Norwegian calculator stick


Simple adding, subtracting, multiplying and dividing is taught with this calculator stick to Norwegian children. 'Regnestok' is Norwegian (and Danish) for sliderule. One side of the stick is for adding/subtracting and the other side for multiplying/dividing. User manual on the backside of the carbon box.

 
'Consul' The Educated Monkey
 
Educational toy (1916) originally made by Manufacturing Company of Springfield, Massachusetts. The toy can multiply and divide in the range: 1x1 to 12x12. Multiply: move the feet onto the numbers and read the product between the two fingers. Divide in reverse order. Put the fingers on a number and the right foot on an other and read the result at the left foot.
A Consu simulator is available on the Downloads page.
 

Early Mechanical Toy Calculator
 

When microchips were still expensive and so were handheld electronic calculators, Fisher Price came out with a mechanical toy calculator (made in China) to teach small children to subtract and add.

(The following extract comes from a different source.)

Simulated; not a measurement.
{"formula": "SrCu(SeO3)2", "space_group": "C2/c", "property": "surface energy and band edges", "of": {"face": "(2 0 1)", "terminations": ["half a plane of Sr, with SeO at 0.21 Å beneath it as cut", "half a plane of Sr, with SeO at 0.21 Å beneath it as cut"]}, "method": {"name": "r²SCAN on a slab, with HSE06 for the band edges that are marked so", "program": "dft", "known_error": "Magnets with a gap are untested, and on ten faces of other crystals ionisation energies were on average 0.8 eV too low in r²SCAN and 0.4 eV off in HSE06, and up to 1.7 and 1.1 too low."}, "notes": ["The slab was started in the crystal's magnetic order, and no other was tried at the face.", "The band edges are the crystal's own, and leave out the face's states in the gap, which either side may hold.", "The moments are sizes, for each element's outermost atoms, however deep those lie. Each is within a sphere whose radius is about 0.4 of its atom's shortest bond, so a change in that bond at the face changes the value by that alone.", "The cut leaves half of one plane on each side, and a face that ends in a whole plane can have very different values.", "The cut breaks 7.6 Sr–O (2.58 to 2.79 Å) bonds per nm², for the two new faces together.", "The slab's two sides end in the same planes, but their atoms may lie differently, so its energy and stress are their means, and any pair of numbers has one for each.", "The slab's atoms weren't shaken in DFT, so any distortion that orders the orbitals at the face may have been missed. In our tests with a U on six faces whose ions have a choice of orbitals, shaking lowered two surface energies, by 12 and 23%.", "The slab is bare and stoichiometric. A learned potential (PET-OMat) chose its cut and starting positions, from which r²SCAN relaxed it, with its middle held. A reconstruction may have been missed.", "The remaining notes are on the crystal's structure and ground state.", "r²SCAN can choose the wrong magnetic order, or give one to a crystal that really has none."], "caution": "The crystal's structure or ground state is in some doubt; see the notes after the results.", "structure": {"cell": {"a": 8.007, "b": 5.135, "c": 14.915, "beta": 90.34}, "sites": [["Sr", "4e", 0, 0.0541, 0.25], ["Cu", "4a", 0, 0, 0], ["Se", "8f", 0.146, 0.4968, 0.4071], ["O", "8f", 0.0251, 0.293, 0.0823], ["O", "8f", 0.0495, 0.2058, 0.8957], ["O", "8f", 0.1971, 0.4381, 0.3006]], "relaxed_in": "r²SCAN", "starting_structure": "a measured one from the Crystallography Open Database", "slab": {"atoms": 200, "thickness_A": 19.3, "surface_cell": {"a": 10.27, "b": 15.68, "gamma": 80.6}}}, "values": {"mean_surface_energy_J_per_m2": 0.34, "ionisation_energy_eV": [5.79, 5.77], "electron_affinity_eV": [3.98, 3.96], "ionisation_energy_hse06_eV": [6.86, 6.83], "electron_affinity_hse06_eV": [2.83, 2.81], "filled_surface_states_above_valence_top_eV": 0.36, "mean_tensile_surface_stress_averaged_over_directions_N_per_m": -0.2, "outer_atoms_move_out_from_slab_middle_A": [{"Sr": -0.73}, {"Sr": -0.72}], "moment_within_spheres_of_topmost_atoms_μB": [{"Cu": 0.65}, {"Cu": 0.65}], "their_moment_within_spheres_in_the_crystal_μB": [{"Cu": 0.66}, {"Cu": 0.66}]}, "ground_state": {"method": "r²SCAN", "program": "dft", "energy_above_hull_meV_per_atom": 0, "magnetic_order": "antiferromagnetic"}, "notes_on_the_results": {"notes": ["The remaining notes are on the crystal's structure and ground state.", "Without a U, the gap in r²SCAN of a compound with moments on an open d shell can be several times too narrow."]}, "run_times": {"this_property": ["The learned potential PET-OMat, first guess at the structure, which DFT may not use (40 atoms): 13 s on 4 vCPUs (Intel Xeon).", "The learned potential PET-OMat, screening and relaxations of candidate slabs, 6 runs: from 8 s (at most 96 atoms) to 9.6 min (at most 200 atoms, 9 faces) on 16 vCPUs, summing to 25 min.", "r²SCAN relaxation in a fixed cell, 5 runs (4 k-points, spin-polarised, cell with vacuum): from 3.7 min (120 atoms, 5 steps) to 16 min (120 atoms, 19 steps) on 16 vCPUs (AMD EPYC), summing to 44 min.", "r²SCAN relaxation in a fixed cell (200 atoms, 6 k-points, spin-polarised, cell with vacuum, 9 steps): 17 min on 32 vCPUs (AMD EPYC).", "r²SCAN single point, 12 runs (spin-polarised): from 20 s (40 atoms, 24 k-points) to 11 min (200 atoms, 4 k-points, cell with vacuum) on 16 vCPUs, summing to 40 min.", "r²SCAN single point (200 atoms, 6 k-points, spin-polarised, cell with vacuum): 8.3 min on 32 vCPUs (AMD EPYC).", "r²SCAN single point with band energies, 3 runs (spin-polarised): from 18 s (40 atoms, 18 k-points, bands at 1 k-point) to 18 min (200 atoms, 4 k-points, bands at 14 k-points, cell with vacuum) on 16 vCPUs (AMD EPYC), summing to 28 min.", "r²SCAN single point with band energies (200 atoms, 6 k-points, bands at 14 k-points, spin-polarised, cell with vacuum): 19 min on 32 vCPUs (AMD EPYC).", "HSE06 single point with band energies (40 atoms, 18 k-points, bands at 2 k-points, spin-polarised): 1.7 min on 32 vCPUs (AMD EPYC).", "HSE06 single point, 2 runs (120 atoms, 2 k-points, spin-polarised, cell with vacuum): 1.9 to 3.9 h each on 32 vCPUs.", "HSE06 single point, out of memory (120 atoms, 4 k-points, spin-polarised, cell with vacuum): 31 s on 16 vCPUs (AMD EPYC).", "Together these used 249 vCPU-hours.", "These runs were for 3 cuts of its faces together."]}}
[0.015, -0.012, 5.78], [0.026, 5.468, 5.748], [-1.924, 2.742, 7.642], [-1.96, 8.042, 7.608], [-3.879, 4.034, 7.69], [-3.865, 9.536, 7.721], [0.031, 4.181, 7.678], [-5.734, 8.13, 7.78], [-2.089, 1.466, 9.596], [-2.001, 9.508, 9.588], [0.07, 3.006, 9.759], [-1.989, 6.825, 9.703], [3.617, 5.477, 9.774], [-5.797, 6.72, 9.756], [-3.393, 4.84, 9.898], [-0.073, 5.615, 10.338], [-2.215, 3.341, 11.271], [1.96, 4.302, 11.288], [-3.26, 7.97, 11.31], [-4.955, 5.306, 11.565], [-0.125, 1.68, 11.791], [-0.855, 8.254, 12.263], [-3.453, 10.209, 12.345], [-2.593, 5.711, 12.4], [-5.446, 7.554, 12.42], [-0.199, 4.092, 12.544], [1.411, 6.524, 12.55], [-3.078, 7.953, 14.015], [-2.496, 3.442, 14.048], [-5.014, 5.234, 14.096], [2.01, 4.355, 14.102], [0.06, 1.602, 14.234], [-0.598, 6.192, 14.322], [-3.428, 10.161, 15.446], [-5.32, 7.543, 15.451], [-2.864, 5.665, 15.473], [-0.863, 8.504, 15.48], [-0.242, 3.856, 15.502], [1.674, 6.642, 15.513], [-5.103, 5.301, 16.733], [-2.468, 3.443, 16.72], [0.118, 1.578, 16.776], [-3.072, 7.926, 16.701], [-0.586, 6.162, 16.816], [1.986, 4.375, 16.726], [-3.458, 10.201, 18.037], [-0.869, 8.45, 18.049], [1.684, 6.625, 18.069], [-5.349, 7.549, 18.041], [-2.833, 5.69, 18.051], [-0.235, 3.876, 18.063], [-5.09, 5.278, 19.374], [-2.47, 3.451, 19.378], [0.111, 1.588, 19.382], [-3.092, 7.954, 19.369], [-0.583, 6.155, 19.392], [1.998, 4.368, 19.378], [-3.458, 10.209, 20.621], [-0.864, 8.443, 20.62], [1.679, 6.631, 20.628], [-5.355, 7.549, 20.621], [-2.841, 5.703, 20.621], [-0.221, 3.866, 20.626], [-5.07, 5.26, 21.954], [-2.474, 3.454, 21.95], [0.083, 1.607, 21.956], [-3.116, 7.972, 21.95], [-0.574, 6.15, 21.946], [2.002, 4.364, 21.959], [-3.449, 10.224, 23.276], [-0.866, 8.427, 23.25], [1.67, 6.631, 23.255], [-5.37, 7.544, 23.252], [-2.836, 5.718, 23.25], [-0.207, 3.86, 23.258]]}, "structure_relaxed_in_r2scan": {"lattice_angstrom": [[3.846, 5.44, 0.0], [-7.693, 5.44, 0.0], [0.864, -4.661, 40.394]], "species": ["Cu", "Cu", "Cu", "Cu", "Cu", "Cu", "Ti", "Ti", "Ti", "Ti", "Ti", "Ti", "Ti", "Ti", "Ti", "Ti", "Ti", "Ti", "Si", "Si", "Si", "Si", "Si", "Si", "Si", "Ti", "Si", "Ti", "Si", "Si", "Si", "Si", "Si", "Si", "Si", "Si", "Si", "Si", "Si", "Si", "Si", "Si", "Si", "Si", "Si", "Si", "Si", "Si", "Si", "Si", "Si", "Si", "Si", "Si", "Si", "Si", "Si", "Si", "Si", "Si", "Si", "Si", "Si", "Si", "Si", "Si", "Si", "Si", "Si", "Si", "Si", "Si", "Si", "Si", "Si", "Si", "Si", "Si", "Si", "Si", "Si", "Si", "Si", "Si", "Si", "Si", "Si", "Ti", "Ti", "Si", "Si", "Si", "Si", "Si", "Si", "Si", "Si", "Si", "Si", "Ti", "Ti", "Ti", "Ti", "Ti", "Ti", "Ti", "Ti", "Ti", "Ti", "Ti", "Ti", "Cu", "Cu", "Cu", "Cu", "Cu", "Cu", "Cu", "Cu", "Cu", "Cu", "Cu", "Cu", "Ti", "Ti", "Ti", "Ti", "Ti", "Ti", "Cu", "Cu", "Cu", "Cu", "Cu", "Cu", "Cu", "Cu", "Cu", "Cu", "Cu", "Cu", "Ti", "Ti", "Ti", "Ti", "Ti", "Ti", "Cu", "Cu", "Cu", "Cu", "Cu", "Cu"], "cartesian_positions_angstrom": [[-3.311, 8.114, -15.848], [-5.265, 5.348, -15.86], [-0.742, 6.236, -15.834], [-0.116, 1.776, -15.819], [1.766, 4.472, -15.825], [-2.658, 3.579, -15.828], [-5.572, 7.645, -14.473], [-3.005, 5.838, -14.498], [-1.049, 8.502, -14.461], [-3.668, 10.373, -14.468], [1.493, 6.752, -14.482], [-0.443, 4.024, -14.368], [-3.305, 8.136, -12.938], [-5.284, 5.316, -13.017], [1.871, 4.43, -12.793], [-0.051, 1.751, -12.79], [-2.711, 3.705, -12.796], [-0.901, 6.247, -12.767], [-1.089, 8.532, -11.775], [1.41, 6.814, -11.978], [-3.554, 10.309, -11.721], [-5.367, 7.504, -11.657], [-0.305, 4.027, -11.54], [-3.321, 5.997, -11.606], [-1.14, 2.253, -10.196], [-5.597, 4.367, -9.713], [1.493, 5.275, -10.259], [0.196, 7.704, -9.737], [-7.724, 5.654, -9.486], [-5.63, 6.932, -9.401], [-3.311, 5.951, -9.226], [-0.761, 5.356, -9.432], [-2.032, 7.728, -8.12], [-1.944, 2.656, -7.719], [-3.808, 4.156, -7.779], [-0.091, 4.073, -7.592], [-3.678, 9.546, -7.68], [1.966, 2.903, -7.602], [-1.938, 6.851, -5.86], [-5.74, 6.84, -5.775], [-1.934, 1.31, -5.783], [-3.84, 5.427, -5.782], [0.056, 0.013, -5.76], [-0.048, 5.46, -5.727], [-3.846, 4.08, -3.846], [-3.846, 9.519, -3.846], [0.0, 4.08, -3.846], [-1.923, 8.159, -3.846], [1.923, 2.72, -3.846], [-1.923, 2.72, -3.846], [-1.923, 6.8, -1.923], [-5.77, 6.8, -1.923], [-1.923, 1.36, -1.923], [-3.846, 5.44, -1.923], [0.0, 0.0, -1.923], [0.0, 5.44, -1.923], [-3.846, 4.08, 0.0], [-3.846, 9.519, 0.0], [0.0, 4.08, 0.0], [-1.923, 8.159, 0.0], [1.923, 2.72, 0.0], [-1.923, 2.72, 0.0], [-1.923, 6.8, 1.923], [-5.77, 6.8, 1.923], [-1.923, 1.36, 1.923], [-3.846, 5.44, 1.923], [0.0, 0.0, 1.923], [0.0, 5.44, 1.923], [-3.846, 4.08, 3.846], [-3.846, 9.519, 3.846], [0.0, 4.08, 3.846], [-1.923, 8.159, 3.846], [1.923, 2.72, 3.846], [-1.923, 2.72, 3.846], [-1.94, 6.742, 5.706], [-5.794, 6.829, 5.804], [-1.883, 1.349, 5.735], [-3.895, 5.451, 5.769], [0.015, -0.021, 5.791], [0.027, 5.464, 5.756], [-1.923, 2.751, 7.591], [-1.965, 8.096, 7.569], [-3.861, 4.049, 7.644], [-3.9, 9.552, 7.747], [0.059, 4.182, 7.7], [-5.741, 8.109, 7.786], [-2.14, 1.452, 9.515], [-1.972, 9.522, 9.596], [0.002, 2.886, 9.734], [-1.909, 6.865, 9.676], [3.615, 5.483, 9.832], [-5.766, 6.717, 9.822], [-3.353, 4.942, 9.823], [-0.056, 5.504, 10.188], [-2.224, 3.383, 11.167], [2.002, 4.232, 11.239], [-3.341, 7.971, 11.197], [-4.901, 5.22, 11.594], [-0.036, 1.689, 11.812], [-0.879, 8.104, 12.134], [-3.412, 10.193, 12.35], [-2.541, 5.732, 12.393], [-5.401, 7.506, 12.471], [-0.183, 4.124, 12.489], [1.47, 6.529, 12.408], [-3.045, 7.935, 13.974], [-2.49, 3.424, 13.939], [-4.98, 5.192, 14.095], [2.046, 4.359, 14.047], [0.116, 1.598, 14.232], [-0.543, 6.218, 14.253], [-3.406, 10.146, 15.426], [-5.27, 7.535, 15.423], [-2.801, 5.648, 15.441], [-0.836, 8.475, 15.469], [-0.248, 3.881, 15.447], [1.72, 6.636, 15.465], [-5.058, 5.288, 16.713], [-2.449, 3.427, 16.675], [0.156, 1.585, 16.758], [-3.038, 7.909, 16.676], [-0.544, 6.155, 16.778], [2.004, 4.361, 16.689], [-3.428, 10.186, 18.026], [-0.842, 8.44, 18.042], [1.719, 6.615, 18.048], [-5.31, 7.541, 18.033], [-2.794, 5.678, 18.038], [-0.214, 3.867, 18.04], [-5.06, 5.27, 19.387], [-2.445, 3.434, 19.383], [0.141, 1.582, 19.39], [-3.06, 7.938, 19.386], [-0.546, 6.146, 19.392], [2.011, 4.361, 19.384], [-3.438, 10.194, 20.614], [-0.835, 8.433, 20.617], [1.713, 6.62, 20.619], [-5.32, 7.542, 20.617], [-2.806, 5.686, 20.616], [-0.206, 3.858, 20.615], [-5.047, 5.251, 21.972], [-2.449, 3.44, 21.965], [0.122, 1.598, 21.971], [-3.082, 7.961, 21.976], [-0.544, 6.142, 21.958], [2.024, 4.351, 21.972], [-3.429, 10.213, 23.306], [-0.838, 8.419, 23.275], [1.7, 6.62, 23.267], [-5.329, 7.53, 23.282], [-2.809, 5.705, 23.274], [-0.201, 3.862, 23.276]]}}], "notes_on_the_results": {"notes": ["the chemical potentials given are in the middle of the range that the two crystals allow; the search could add or remove atoms at those, as if from a reservoir, and the interface energy includes what that gained; had the two crystals been their only source, with pure elements left over, the same cells would give about 0.2 J/m², or less if those elements reacted in turn", "at electron barriers under 0.11 eV the Fermi level is inside r²SCAN's own conduction band, whose electrons may hold the barrier up", "in all of its cells the two crystals have mixed, so the interface isn't abrupt: the barrier there is that of the mixed layer found, and not of the contact's own crystal and face, and the interface energy includes the heat of that reaction, as far as this thin cell and short search let it go"]}, "run_times": ["structure search with the learned potential PET-MAD, 3 runs (153 to 217 atoms): 803 to 1,629 s each on 16 vCPUs (AMD EPYC).", "r²SCAN relaxation in our DFT code, 3 runs (153 to 217 atoms): 237 to 455 s each on 16 vCPUs (AMD EPYC, Intel Xeon).", "r²SCAN single point in our DFT code (217 atoms): 769 s on 60 vCPUs (AMD EPYC).", "r²SCAN single point in our DFT code, 2 runs (153 to 216 atoms): 195 to 201 s each on 16 vCPUs (AMD EPYC, Intel Xeon)."]}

The toy gave them the feeling of 'less' and 'more'.  To make less the minus switch had to be pulled down and to get more the plus switch was triggered. 'Less' means that a marble fell down into the mechanism where 'more' could be made by 'launching' a fallen marble into a visible semi-circular path with high speed from left to right back into the 'display'. Very funny as the video clip below will show.
 

Learning to add, subtract and reading the clock

Simple  educational  wooden aid with a small abacus, turnable coloured digits and a clock with plastic hands. Most little children do like this toy more than the sophisticated high-tech calculators like Dataman, Little Professor and Rekenwonder.

 


 
Rotating and Magnetic Math Toy


Magnetic rings can be turned forward and backwards to make all kinds of sums. The clicking rings stick firmly together due to the strong magnetism.
Useful also as a tough Rubic's math puzzle with the object to make all sums correct.


 

Calcul O Matic or Easy Adder

Adding Machine for children, Kohner, Type 370. French.
Educational toy to teach young children to add and to subtract by dialing digits like on an oldfashioned telephone.
The plastic machine had a reset button and a small lever to switch between the two operating modes: add and subtract. On the backside a detailed user manual in French.
Instructions are printed on the backside of the machine.